I have been reviewing this excellent article on using Ukkonen’s method to construct a suffix tree. There are some code examples on Rosetta Code, and I also found this article and this book chapter helpful.
At first, I thought it would be as simple as nesting linked lists. I had the idea that the algorithm could simply traverse the top level of the list until the beginning of the entered text was matched, and then move on to traversing the first nested list until further matches, and so on. It even appeared that the usual leaf marker, $
, could be eliminated, because we could simply build up the matched string and return it when we arrived at [head | []]
.
However, further investigation has made me aware that I dramatically underestimated the complexity of constructing such a tree. Even using tuples to provide additional information ({:node, "substring"}
or {:leaf, "substring"}
), does not address the fact that Ukkonen’s method of construction requires links between nodes of the tree (meaning, jumping between nodes, rather than traversing a list in order).
Perhaps it isn’t possible to use existing Elixir data structures to create such a suffix tree, as the tree itself is a data structure with unique properties. In any event, I am interested in putting some time into this, but I really need to better frame the problem and the approach first.
The ultimate goal would be a Hex package with an API along these lines:
defmodule SuffixTree do
@doc """
Takes a list of strings, sorts them, and constructs a suffix tree.
"""
def build(list, opts \\ []) do
#...
end
@doc """
Takes a user-entered substring and returns a list of matches from the given suffix tree.
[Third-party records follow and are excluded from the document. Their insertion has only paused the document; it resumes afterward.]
Estimates, from a fitted model

Columns: ML-estimated shear modulus [gigapascals]; ML-estimated Debye temperature Θ_D [K]; ML-estimated enthalpy of formation from the elements [eV/atom]; ML-estimated melting point [K]; ML-estimated Young modulus [GPa]
Rb2Re0.9W0.1F6, 12.8 210 -2.7 822 32
Ti2NiC, 86 528 -0.65 1959 220
Be2Si, 107 959 -0.08 1617 240
Fe7P3, 84 477 -0.42 1418 220
CrCoCu, 80 441 0.09 1363 210
BCoGeO4, 74 590 -2.0 1486 190
Ge3W5, 107 370 0.03 2096 280
SrLiZn6Ga3N8, 78 488 -0.50 1628 190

# Estimates from a network trained on simulations (not first-principles results)

1. Ca₃TaCu₃O₈ (calcium tantalum copper oxide) in P6₃/mmc: ML-r2SCAN elastic shear modulus 36.2 GPa
2. Y5Mo2O12 in C2: ML-r²SCAN+U and HSE06 static dielectric constant ε_0 15.9
3. monolayer germanium selenide on a cadmium(101̄0) electrode: ML-r²SCAN+rVV10 with HSE06 band edges (remark: this method failed a lab check) electron barrier height 0.76 eV
4. Hf₇Zr₈WO₃₂ (hafnium zirconium tungsten oxide) in I4̄2m: ML-r2SCAN elastic shear modulus 63 GPa
5. Cs₆BaCl₈ (cesium barium chloride) in R3̄: ML-r²SCAN+rVV10 electron effective mass 0.47 m_e
6. platinum (Pt), dilute S dopant: ML-r2SCAN E_sol relative to the pure solute element 1.76 eV
7. SrSnTe₂ (strontium tin telluride) in C2/m, (510) facet, from the bulk band edges: ML-HSE06 ionisation energy 4.34 eV
8. monolayer bismuth oxyiodide on a rhodium(100) electrode: ML-r²SCAN+rVV10 with HSE06 band edges (remark: this method failed a lab check) electron barrier height -0.39 eV
9. SrGa₃B₄O₁₂ in R32: ML-r2SCAN elastic shear modulus 65 GPa
10. interface of SiSn (Sn content 3.125%) with SiGe (Ge content 71.875%), (001) orientation, at the in-plane lattice constant of GaAs: ML-HSE06 + SOC (remark: this method failed a lab check) valence-band offset (Si₀.₉₆₈₇₅Sn₀.₀₃₁₂₅ minus Si₀.₂₈₁₂₅Ge₀.₇₁₈₇₅) -0.33 eV
11. Nb₂RuSi₂ (niobium ruthenium silicide) in C2/m: ML-r2SCAN estimated bandgap energy 0.00 eV
12. YLa₃S₄ (yttrium lanthanum sulfide) in P6₃/mmc: ML-r²SCAN+rVV10 estimated bandgap energy 0.00 eV
13. aluminum antimonate (AlSbO₄) in C2/c, Oᵢ: ML-HSE06 (remark: further charges may be stable) (+1/0) thermodynamic transition level above the valence band edge 1.44 eV
14. gadolinium oxyfluoride (GdOF) in R3̄m, V_F: ML-HSE06 (remark: further charges may be stable) (+1/0) thermodynamic transition level above the valence band edge 4.95 eV
15. cadmium(0001)–zinc blende-type boron nitride (110) interface: ML-r²SCAN+rVV10 with HSE06 band edges electron barrier height 1.84 eV
16. monolayer palladium diselenide on a silver(111) electrode: ML-r²SCAN+rVV10 with HSE06 band edges (remark: this method failed a lab check) electron barrier height 0.72 eV
17. a-Ge-Te-Se-As (21 at.% Te, 17 at.% Se and 16 at.% As, balance Ge): ML-r²SCAN with HSE06's shift (remark: a learned potential made the glass; this method failed a lab check) estimated band gap energy by the Tauc method 0.49 eV
18. Cs₂Te₂ (cesium telluride) in P6̄2m: ML-r²SCAN+rVV10 elastic shear modulus 5.1 GPa
19. Sc₄ZnS₂ (scandium zinc sulfide) in Cmcm: ML-r2SCAN B_0 89 GPa
20. V₁₆FeSi₇O₅₆ in P1̄: ML-r2SCAN elastic shear modulus 38.9 GPa
21. ordered BaBr₁.₅Cl₆.₅ (11̄1) in P1̄: ML-r2SCAN ionisation energy 7.01 eV
22. amorphous ZrO₁.₂₂N₀.₅₂/gallium antimonide: ML-r²SCAN with hybrid band edges (remark: a learned potential made the glass; this method failed a lab check) conduction-band offset (Zr₁O₁.₂₂N₀.₅₂ minus GaSb) 1.15 eV
23. interface of InGaAs (In content 50%) with AlGaP (Al content 56.25%), (001) orientation, at the in-plane lattice constant of GaP: ML-HSE06 + SOC (remark: this method failed a lab check) conduction-band offset (Al₀.₅₆₂₅Ga₀.₄₃₇₅P minus In₀.₅Ga₀.₅As) 0.23 eV
24. lutetium pyrosilicate (Lu₂Si₂O₇) in P4₃2₁2, Bᵢ: an ML model of the study of a defect (r²SCAN, against HSE06's band edges) (remark: further charges may be stable) E_f(defect) at E_F = (E_V + E_C)/2 for the most favorable chemical potentials 2.94 eV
# ML estimates for materials that may not exist

We ran an ML model of a dielectric-dependent hybrid + SOC on a Sr0.5Pb0.5HfO3/SrHf0.75Sn0.25O3 heterostructure on PrGaO3(001) (remark: this method failed a lab check) and found that its conduction-band edge of SrHf0.75Sn0.25O3 above that of Sr0.5Pb0.5HfO3 is 1.38 eV.
When a LaAlO3/PbGeO3 heterostructure on SrTiO3(001) is calculated with an ML model of a dielectric-dependent hybrid + SOC (remark: this method failed a lab check), the conduction-band edge of PbGeO3 above that of LaAlO3 is -3.68 eV.
When a NaTaO3/PbHf0.25Ti0.75O3 heterostructure on K0.5Na0.5Ta0.25Nb0.75O3(001) is calculated with an ML model of a dielectric-dependent hybrid + SOC (remark: this method failed a lab check), the conduction-band edge of PbHf0.25Ti0.75O3 above that of NaTaO3 is -0.50 eV.
We ran an ML model of a dielectric-dependent hybrid + SOC on NaSbO3/KTa0.5Nb0.5O3 on SrTiO3(001) (remark: this method failed a lab check) and found that its conduction-band edge of KTa0.5Nb0.5O3 above that of NaSbO3 is 0.69 eV.
When β-Al0.5In0.5GaO3/β-In0.25Ga1.75O3 on β-Al1.5Ga0.5O3(−201) is calculated with an ML model of a dielectric-dependent hybrid + SOC (remark: this method failed a lab check), the conduction-band edge of β-In0.25Ga1.75O3 above that of β-Al0.5In0.5GaO3 is -0.08 eV.
We ran an ML model of a dielectric-dependent hybrid + SOC on an YInO3/SrZrO3 heterostructure on SrTiO3(001) (remark: this method failed a lab check) and found that its conduction-band edge of SrZrO3 above that of YInO3 is 0.25 eV.
When a NaTa0.75Sb0.25O3/PbGeO3 heterostructure on NaTa0.75Sb0.25O3(001) is calculated with an ML model of a dielectric-dependent hybrid + SOC (remark: this method failed a lab check), the conduction-band edge of PbGeO3 above that of NaTa0.75Sb0.25O3 is -2.57 eV.
We ran an ML model of a dielectric-dependent hybrid + SOC on CaHfO3/SrGeO3 on AgTaO3(001) (remark: this method failed a lab check) and found that its conduction-band edge of SrGeO3 above that of CaHfO3 is -3.97 eV.
We ran an ML model of a dielectric-dependent hybrid + SOC on a PbTiO3/AgTa0.25Nb0.75O3 heterostructure on CaSnO3(001) (remark: this method failed a lab check) and found that its conduction-band edge of AgTa0.25Nb0.75O3 above that of PbTiO3 is -0.38 eV.
When an AgTaO3/LaInO3 heterostructure on NaNbO3(001) is calculated with an ML model of a dielectric-dependent hybrid + SOC (remark: this method failed a lab check), the conduction-band edge of LaInO3 above that of AgTaO3 is 1.39 eV.
We ran an ML model of a dielectric-dependent hybrid + SOC on a Ca0.5Pb0.5HfO3/NaTa0.25Sb0.75O3 heterostructure on CaTiO3(001) (remark: this method failed a lab check) and found that its conduction-band edge of NaTa0.25Sb0.75O3 above that of Ca0.5Pb0.5HfO3 is -1.44 eV.
When a SrZr0.25Ti0.75O3/CaSnO3 heterostructure on SrTiO3(001) is calculated with an ML model of a dielectric-dependent hybrid + SOC (remark: this method failed a lab check), the conduction-band edge of CaSnO3 above that of SrZr0.25Ti0.75O3 is 0.63 eV.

Estimates from a network trained on simulations for known or invented materials (not calculations):

amorphous Hf89Si9La2 oxide by ML-r2SCAN+rVV10 (remark: a learned potential made the glass) => energy of formation from the elements -3.66 eV per atom
amorphous Al43Hf36Si21 oxynitride with 18% N by ML-r2SCAN+rVV10 (remark: a learned potential made the glass) => energy of formation from the elements -2.95 eV per atom
amorphous Sb17Ge13Te48Se22 by ML-r2SCAN+rVV10 (remark: a learned potential made the glass) => energy of formation from the elements -0.03 eV per atom
amorphous Si29Ge26Te31Se14 by ML-r2SCAN+rVV10 (remark: a learned potential made the glass) => energy of formation from the elements 0.01 eV per atom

Q: What does ML-r2SCAN+U+rVV10 give for NaCoRuBr4Cl2 (space group C2)?
A: The hole effective mass is 3.5 m0.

formula & space group & functional & room-temperature resistivity [micro-ohm cm] \\
\hline
Pd4PtZnI & P4/mmm & ML-r2SCAN & 34 \\
NiAs3 & Im-3 & ML-PBEsol with spin–orbit coupling & 48 \\
PuAg3Po4Ru6S2 & Pm & ML-PBEsol with spin–orbit coupling & 117 \\
TmAl2Ge2 & Amm2 & ML-r2SCAN & 21 \\
Pt3P4 & P21/c & ML-r2SCAN & 24 \\
V3AlBi & R3m & ML-PBEsol & 124 \\
BaCu9Zn4 & I4mm & ML-r2SCAN & 15 \\
Ti6ZnGa4Bi2Au21 & P-4m2 & ML-r2SCAN & 60 \\
Sr3Zn5Fe4Ni5 & R-3m & ML-PBEsol with spin–orbit coupling & 51 \\
Na7Li4Mg3Ru3 & C2/m & ML-r2SCAN & 25 \\
SrZn4Ge12 & Im-3 & ML-PBEsol with spin–orbit coupling & 68 \\
Mg4BiSbN & Cmcm & ML-PBEsol & 43 \\
Mg2HfRh2Ag & P-3m1 & ML-r2SCAN & 18 \\
Hg3In & C222 & ML-r2SCAN & 33 \\
ordered Hf1.5Ti0.5N & P-1 & ML-r2SCAN & 52 \\
YAgGa3 & I4mm & ML-PBEsol & 19 \\
Sc4PtZn3 & P4/mmm & ML-r2SCAN & 29 \\
CaBeSi & P4/nmm & ML-r2SCAN & 57 \\
Zr3V2CrFeRu & R3m & ML-r2SCAN & 44 \\
TbBeB7Mo6C3 & P1 & ML-r2SCAN & 74 \\
Sc9Cr4In2Si2C6 & Cmce & ML-r2SCAN & 79 \\
MnTe2Pd & Cmm2 & ML-PBEsol & 72 \\
BaAuCu & P213 & ML-r2SCAN & 29 \\
Ti2Ga3Fe & I4132 & ML-r2SCAN & 82 \\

The number and sorting of matches are determined by opts.
"""
def match(tree, substring, opts \\ [])
#...
end
end
My impression at this stage is that the building of the tree could be greatly simplified if it were done asynchronously and you didn’t care how long it took. The purpose of all the links between nodes in Ukkonen’s method appears to be a reduction in the time it takes to build the tree, from O(m2) to O(m) for a string of length m
. Perhaps a full implementation of Ukkonen isn’t needed for smaller sets of strings.
How would you approach this? Am I missing some prior art that has already solved this in Elixir? Should I just hit the ElasticSearch docs and forget about this? Thanks in advance for any feedback.